The sky’s not even the limit for Neil Edmonston, a University of West Florida senior majoring in Electrical Engineering. Aspiring to work in the unmanned aerial systems field developing airframes and electronics, Edmonston is about to take flight on his future career path. For the past two years, he has served as the captain for UWF’s Unmanned Aerial Systems Team, competing in student competitions.
“Our team designs and builds unmanned aircraft systems for international competitions,” said Edmonston. “By participating on the team, I’ve been able to network with various companies including Northrop Grumman, Boeing and also various local companies.”
Last month, Edmonston led the team at the Association for Unmanned Vehicle Systems International (AUVSI) competition, the world’s largest non-profit organization devoted exclusively to advancing the unmanned systems community. UWF placed second in the flight competition out of 25 colleges and universities and fourth overall. They were awarded $8,000 in prize money, which they will reinvest back into the plane.
“Without my team mates, this competition would have been impossible,” said Edmonston. “This is why I very reluctantly consider myself the captain. Everyone on the team is a leader and is equally important to the success of team.”
The AUVSI competition is usually based around military operations. The primary objectives of the competition were for each team to build an unmanned aircraft to fly autonomously, navigate a specified course and use onboard sensors to locate and assess a series of man-made objects on the ground prior to returning to the launch point for landing.
“I’m very proud of the team’s accomplishments,” said David Algeo, UWF robotics laboratory manager. “Neil has done an excellent job as the team captain and I am confident that he will be an asset to any team he joins, including the company he will eventually work for in the future.”

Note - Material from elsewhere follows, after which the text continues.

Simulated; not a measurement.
{"material": "amorphous SiO₂/largely crystalline HfO₂ with an oxide layer of 75% Ca and 25% Sc", "family": "dipole layers between amorphous silica and largely crystalline hafnia", "design": {"dopant": "Ca", "codopant": "Sc", "share": 25}, "added_cations_1e14_per_cm2": {"Ca": 5.44, "Sc": 1.81}, "method": "Learned potentials made this structure. NEP89 quenched the two films, and PET-MAD relaxed them, and then, with every mass set to 25 u, melted the middle of the stack at 5000 K, held it at 3200 K for 4.5 ps, cooled it to 1400 K in 9 ps and then to 100 K, and relaxed it. r²SCAN at 500 eV (PAW, Γ point, dipole correction) then relaxed it for up to 12 steps, towards 0.12 eV/Å. Atoms tagged 0 stayed where the potentials put them, and those tagged 2 moved as one body. The undoped stacks' and crystalline oxides' values were calculated beforehand in the DFT code, with the same PAW files. A threshold shift is the vacuum step of a blank, which is the same stack with a layer of HfO₂, less this stack's.", "check_against_measurements": "This method missed its check: for six elements, differences between mean shifts were 0.32 V off, where 0.25 was allowed and predicting no change gives 0.44. That supports a large change's direction, and not its size. The other quantities are unchecked. No measured shift was compared for Ca. Measured with Sc alone, in other stacks: −0.05 V for a whole film of its oxide, with fixed charge taken out (Adachi et al., ECS Transactions 11(4), 157, 2007).", "limits": "There is no silicon channel, gate metal or fixed charge, and the layer was put at the interface by hand. The potentials have no explicit long-range electrostatics. PET-MAD's energies favour large dipoles more than r²SCAN's do, so it probably exaggerates differences between layers. The slab's free faces can set its gap. The melt's height is fixed by an assumed volume for each oxide, which the added thickness mostly repeats.", "note": "This is one small glass. Its step scatters from glass to glass by 0.6 to 1.2 V, depending on the layer, so only the mean of many is a prediction. A state's shares are as the DFT code divides it among the atoms, and another division would give other shares.", "zero_of_the_shifts": "The blank only adds HfO₂ to HfO₂, which should shift nothing, yet its vacuum step lies 0.26 ± 0.05 V from that of the stack with no layer, for an unknown cause. So the zero of these shifts is unsure by about that much, and those from the blank were mostly more negative than the measured ones.", "threshold_shift_of_all_cells_V": {"mean": -0.64, "standard_error": 0.078, "cells": 128, "mean_from_the_stack_with_no_layer": -0.376}, "r2SCAN": {"vacuum_step_hafnia_less_silica_eV": -0.046, "slab_gap_eV": 3.724, "highest_filled_state_shares": {"O": 0.93, "Si": 0.0, "Hf": 0.04, "Sc": 0.0, "Ca": 0.02}, "lowest_empty_state_shares": {"O": 0.54, "Si": 0.08, "Hf": 0.05, "Sc": 0.01, "Ca": 0.32}, "threshold_shift_V": -1.542, "largest_force_left_eV_per_angstrom": 0.103, "dopants": {"Ca": {"effective_coordination_number": 4.6, "oxygen_bond_angstrom": 2.341, "share_of_its_oxygens_on_Si": 0.55, "share_of_its_oxygens_on_Hf": 0.45}, "Sc": {"effective_coordination_number": 5.63, "oxygen_bond_angstrom": 2.107, "share_of_its_oxygens_on_Si": 0.2, "share_of_its_oxygens_on_Hf": 0.8}}, "Si_O_Si_bridges": 45, "oxygens_on_one_Si": 7, "O_O_bonds": 0}, "structure_from_the_learned_potentials": {"cell_angstrom": [10.5, 10.5, 29.0], "elements": "O Si O O Si O O O O O O O Si Si O O Si Si O O Si O O O O O O Si Si O Si Si O Si Si Si O Si O O O Si Si O O O O O Si Si O O Si Si O O O O O O Si O O O O Si O O O O Si O O O O Hf O O Hf O O O O O O O Hf O O O O O O Hf O O O O Hf O O O Hf Hf O O Hf Hf O O O O O O O O Hf O Hf O Hf Hf O Hf O Hf O Hf O Hf Hf O Hf O O Hf O Hf Hf O O Hf O Hf O O Sc O Ca O O O Ca Ca O O Ca O Ca Sc Ca", "tags": "11101010001001110000010010011111101100010101111100010010000101001011001012222211221111222121212211221211112221111112122212222121211121212221121111111111111111111", "positions_angstrom": [[2.278, 5.448, 10.345], [1.722, 6.72, 11.148], [0.024, 1.583, 10.778], [10.174, 3.996, 5.434], [6.575, 2.118, 12.021], [6.128, 1.006, 5.912], [5.89, 1.647, 10.55], [4.032, 7.667, 8.535], [0.287, 7.834, 7.75], [8.171, 8.088, 8.1], [2.775, 9.288, 14.066], [9.475, 1.37, 5.825], [5.433, 10.312, 6.806], [3.108, 4.225, 9.687], [9.738, 8.537, 10.118], [1.647, 0.748, 15.982], [9.619, 8.668, 8.5], [2.504, 10.096, 7.068], [2.319, 4.42, 5.812], [2.261, 8.677, 6.266], [0.765, 8.012, 6.205], [6.744, 7.196, 10.124], [1.303, 0.606, 6.695], [10.314, 9.224, 5.595], [8.886, 7.846, 12.956], [5.412, 8.695, 6.489], [7.575, 3.194, 5.736], [2.493, 3.139, 13.131], [1.837, 8.084, 13.514], [4.572, 4.222, 10.361], [5.714, 7.686, 11.33], [9.004, 1.017, 10.97], [10.239, 4.085, 10.017], [4.936, 7.294, 7.231], [4.937, 4.626, 11.873], [0.739, 3.038, 10.752], [6.409, 2.52, 8.038], [6.594, 1.3, 9.1], [6.242, 6.45, 7.678], [2.163, 2.931, 9.967], [8.523, 5.543, 8.658], [9.868, 8.399, 11.787], [10.264, 0.127, 6.479], [8.127, 0.964, 9.596], [1.083, 3.532, 12.28], [2.615, 7.072, 12.477], [5.269, 6.216, 12.016], [6.126, 8.655, 12.525], [9.132, 2.937, 6.142], [0.816, 5.0, 6.066], [6.099, 10.469, 8.289], [1.93, 7.967, 10.155], [6.217, 2.586, 6.413], [9.75, 4.507, 8.532], [0.177, 6.717, 11.631], [9.269, 3.171, 7.747], [0.504, 5.069, 7.664], [4.152, 6.164, 6.355], [0.719, 6.55, 5.502], [0.754, 8.988, 12.607], [3.755, 4.588, 6.585], [3.658, 4.255, 12.794], [2.544, 9.824, 8.66], [3.454, 4.271, 8.149], [9.145, 10.171, 11.875], [7.463, 6.754, 8.671], [6.184, 3.688, 12.33], [8.21, 2.123, 11.885], [3.888, 0.28, 6.665], [4.923, 3.544, 6.087], [3.24, 8.615, 9.532], [9.679, 10.195, 7.942], [1.31, 0.832, 19.043], [2.648, 2.435, 21.546], [10.422, 2.427, 21.741], [4.052, 7.677, 22.036], [2.68, 0.678, 23.497], [7.932, 0.679, 23.497], [10.38, 4.277, 17.747], [6.58, 7.579, 19.586], [10.416, 5.924, 21.745], [7.926, 4.178, 23.512], [1.039, 6.085, 17.857], [9.059, 4.215, 19.837], [9.481, 2.305, 17.8], [3.623, 5.947, 17.992], [9.299, 4.174, 22.036], [2.676, 4.176, 23.507], [0.241, 0.672, 23.556], [9.004, 6.036, 17.884], [2.639, 5.921, 21.549], [6.682, 3.942, 19.012], [7.889, 5.921, 21.551], [7.643, 5.84, 19.31], [7.898, 2.437, 21.551], [10.422, 9.422, 21.737], [1.113, 9.135, 17.47], [3.791, 7.617, 19.927], [1.389, 2.426, 23.128], [7.928, 7.675, 23.502], [9.084, 9.381, 17.847], [5.487, 7.681, 23.566], [4.977, 7.667, 18.218], [10.394, 0.406, 17.04], [1.206, 4.198, 19.651], [9.006, 0.598, 19.972], [4.052, 4.178, 22.036], [6.64, 2.43, 23.133], [5.168, 9.426, 21.744], [6.691, 1.014, 19.024], [1.213, 7.163, 14.667], [6.179, 9.353, 17.922], [9.05, 7.734, 19.891], [3.799, 4.227, 19.878], [4.433, 4.192, 16.101], [0.237, 7.675, 23.561], [4.9, 4.344, 18.075], [5.492, 0.678, 23.559], [9.304, 7.673, 22.033], [5.485, 4.178, 23.565], [7.719, 9.442, 19.352], [4.058, 0.68, 22.032], [2.676, 7.674, 23.503], [6.636, 5.927, 23.136], [5.173, 2.43, 21.743], [8.15, 2.373, 19.405], [5.165, 5.929, 21.75], [2.214, 9.576, 19.485], [2.646, 9.425, 21.548], [2.309, 5.965, 19.511], [10.29, 7.681, 18.276], [1.198, 7.789, 19.744], [1.388, 9.422, 23.128], [2.816, 1.59, 12.86], [7.898, 9.425, 21.549], [2.381, 2.576, 19.372], [0.234, 4.173, 23.562], [9.309, 0.674, 22.031], [6.638, 9.426, 23.13], [4.089, 2.405, 18.062], [3.784, 0.622, 19.913], [1.384, 5.922, 23.132], [6.155, 6.012, 17.585], [4.943, 0.498, 18.171], [9.594, 0.17, 15.274], [4.394, 8.7, 10.733], [3.062, 2.314, 16.147], [1.759, 3.26, 17.429], [4.368, 10.327, 12.656], [4.292, 0.567, 16.217], [3.628, 9.377, 18.101], [4.291, 7.778, 16.155], [7.809, 9.813, 13.715], [9.982, 5.927, 13.902], [10.363, 4.728, 15.848], [6.17, 1.052, 13.13], [2.16, 5.406, 15.966], [2.147, 3.383, 14.671], [0.841, 0.544, 13.819], [2.99, 9.466, 16.14], [5.422, 6.092, 15.37]]}, "structure_after_r2SCAN": {"cell_angstrom": [10.5, 10.5, 29.0], "elements": "O Si O O Si O O O O O O O Si Si O O Si Si O O Si O O O O O O Si Si O Si Si O Si Si Si O Si O O O Si Si O O O O O Si Si O O Si Si O O O O O O Si O O O O Si O O O O Si O O O O Hf O O Hf O O O O O O O Hf O O O O O O Hf O O O O Hf O O O Hf Hf O O Hf Hf O O O O O O O O Hf O Hf O Hf Hf O Hf O Hf O Hf O Hf Hf O Hf O O Hf O Hf Hf O O Hf O Hf O O Sc O Ca O O O Ca Ca O O Ca O Ca Sc Ca", "tags": "11101010001001110000010010011111101100010101111100010010000101001011001012222211221111222121212211221211112221111112122212222121211121212221121111111111111111111", "positions_angstrom": [[2.212, 5.403, 10.29], [1.634, 6.681, 11.07], [0.008, 1.525, 10.759], [10.174, 3.996, 5.434], [6.562, 2.124, 11.999], [6.128, 1.006, 5.912], [5.88, 1.647, 10.533], [4.032, 7.667, 8.535], [0.287, 7.834, 7.75], [8.171, 8.088, 8.1], [2.638, 9.31, 13.872], [9.475, 1.37, 5.825], [5.433, 10.312, 6.806], [3.067, 4.187, 9.667], [9.701, 8.564, 10.092], [1.401, 0.767, 15.757], [9.619, 8.668, 8.5], [2.504, 10.096, 7.068], [2.319, 4.42, 5.812], [2.261, 8.677, 6.266], [0.765, 8.012, 6.205], [6.725, 7.204, 10.119], [1.303, 0.606, 6.695], [10.314, 9.224, 5.595], [8.771, 7.819, 12.859], [5.412, 8.695, 6.489], [7.575, 3.194, 5.736], [2.413, 3.177, 13.05], [1.713, 8.081, 13.391], [4.525, 4.177, 10.348], [5.669, 7.681, 11.317], [8.964, 1.016, 10.945], [10.2, 4.042, 9.997], [4.936, 7.294, 7.231], [4.894, 4.61, 11.847], [0.714, 2.981, 10.674], [6.409, 2.52, 8.038], [6.594, 1.3, 9.1], [6.242, 6.45, 7.678], [2.13, 2.872, 9.876], [8.523, 5.543, 8.658], [9.772, 8.384, 11.731], [10.264, 0.127, 6.479], [8.127, 0.971, 9.555], [1.048, 3.534, 12.157], [2.503, 7.018, 12.413], [5.228, 6.198, 11.981], [6.051, 8.621, 12.539], [9.132, 2.937, 6.142], [0.816, 5.0, 6.066], [6.099, 10.469, 8.289], [1.894, 7.926, 10.087], [6.217, 2.586, 6.413], [9.75, 4.507, 8.532], [0.082, 6.69, 11.517], [9.269, 3.171, 7.747], [0.504, 5.069, 7.664], [4.152, 6.164, 6.355], [0.719, 6.55, 5.502], [0.653, 8.978, 12.471], [3.755, 4.588, 6.585], [3.603, 4.276, 12.754], [2.544, 9.824, 8.66], [3.454, 4.271, 8.149], [9.048, 10.172, 11.841], [7.463, 6.754, 8.671], [6.143, 3.684, 12.311], [8.192, 2.163, 11.822], [3.888, 0.28, 6.665], [4.923, 3.544, 6.087], [3.216, 8.599, 9.526], [9.679, 10.195, 7.942], [0.986, 0.856, 18.732], [2.28, 2.477, 21.245], [10.054, 2.469, 21.44], [3.684, 7.718, 21.736], [2.312, 0.72, 23.196], [7.564, 0.721, 23.197], [10.066, 4.299, 17.491], [6.242, 7.612, 19.309], [10.048, 5.965, 21.444], [7.558, 4.22, 23.211], [0.724, 6.116, 17.579], [8.73, 4.263, 19.521], [9.175, 2.335, 17.516], [3.32, 5.976, 17.706], [8.931, 4.216, 21.736], [2.308, 4.217, 23.206], [-0.127, 0.714, 23.255], [8.692, 6.083, 17.578], [2.271, 5.963, 21.248], [6.379, 3.96, 18.701], [7.521, 5.963, 21.25], [7.328, 5.886, 19.005], [7.531, 2.479, 21.25], [10.055, 9.464, 21.437], [0.834, 9.16, 17.213], [3.431, 7.662, 19.627], [1.022, 2.468, 22.828], [7.561, 7.716, 23.201], [8.793, 9.427, 17.551], [5.119, 7.723, 23.265], [4.672, 7.698, 17.95], [10.135, 0.456, 16.828], [0.868, 4.229, 19.373], [8.681, 0.631, 19.667], [3.684, 4.22, 21.735], [6.273, 2.471, 22.832], [4.8, 9.468, 21.444], [6.382, 1.056, 18.728], [1.022, 7.212, 14.536], [5.883, 9.385, 17.643], [8.704, 7.766, 19.577], [3.458, 4.264, 19.583], [4.187, 4.212, 15.848], [-0.131, 7.717, 23.26], [4.6, 4.368, 17.806], [5.124, 0.72, 23.258], [8.936, 7.714, 21.733], [5.117, 4.22, 23.264], [7.411, 9.485, 19.056], [3.69, 0.721, 21.732], [2.309, 7.716, 23.203], [6.268, 5.969, 22.836], [4.805, 2.472, 21.443], [7.83, 2.412, 19.115], [4.797, 5.971, 21.449], [1.895, 9.588, 19.197], [2.278, 9.467, 21.247], [1.982, 5.996, 19.222], [9.975, 7.713, 17.987], [0.853, 7.816, 19.467], [1.021, 9.464, 22.828], [2.785, 1.632, 12.84], [7.53, 9.467, 21.248], [2.057, 2.61, 19.092], [-0.133, 4.215, 23.262], [8.941, 0.716, 21.73], [6.271, 9.468, 22.83], [3.786, 2.431, 17.797], [3.436, 0.664, 19.62], [1.017, 5.964, 22.832], [5.86, 6.043, 17.317], [4.643, 0.533, 17.906], [9.39, 0.225, 15.031], [4.354, 8.688, 10.731], [2.804, 2.322, 15.921], [1.459, 3.29, 17.172], [4.327, 10.357, 12.72], [4.037, 0.58, 15.948], [3.346, 9.407, 17.84], [4.038, 7.812, 15.892], [7.729, 9.788, 13.699], [9.823, 5.892, 13.72], [10.069, 4.727, 15.59], [6.174, 1.049, 13.095], [1.928, 5.429, 15.786], [1.916, 3.471, 14.521], [0.653, 0.587, 13.615], [2.699, 9.484, 15.928], [5.164, 6.127, 15.11]]}, "run_times": ["melt and quench of 2 cells with the learned potential PET-MAD, 64 runs (161 atoms): 2,062 to 7,058 s each on 4 vCPUs (AMD EPYC, Intel Xeon).", "r²SCAN relaxation, 128 runs (161 atoms): 92 to 856 s each on 16 vCPUs (AMD EPYC, Intel Xeon).", "HSE06 single point, 4 runs (161 atoms): 427 to 442 s each on 16 vCPUs (AMD EPYC)."]}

Students involved in the Unmanned Aerial Systems Team have access to advanced equipment through the UWF engineering department and have the opportunity to gain hands-on experience and network with potential businesses looking to hire tomorrow’s engineers. Being a part of the UWF team has provided Edmonston with a unique perspective into what it takes to succeed.
“My team has helped me realize that the people who are most likely to succeed in this field will be the ones with the most diverse background in electronics and mechanics,” said Edmonston. “I’ve come to the conclusion that having a genuine interest, passion and understanding for what you do are the keys to success.”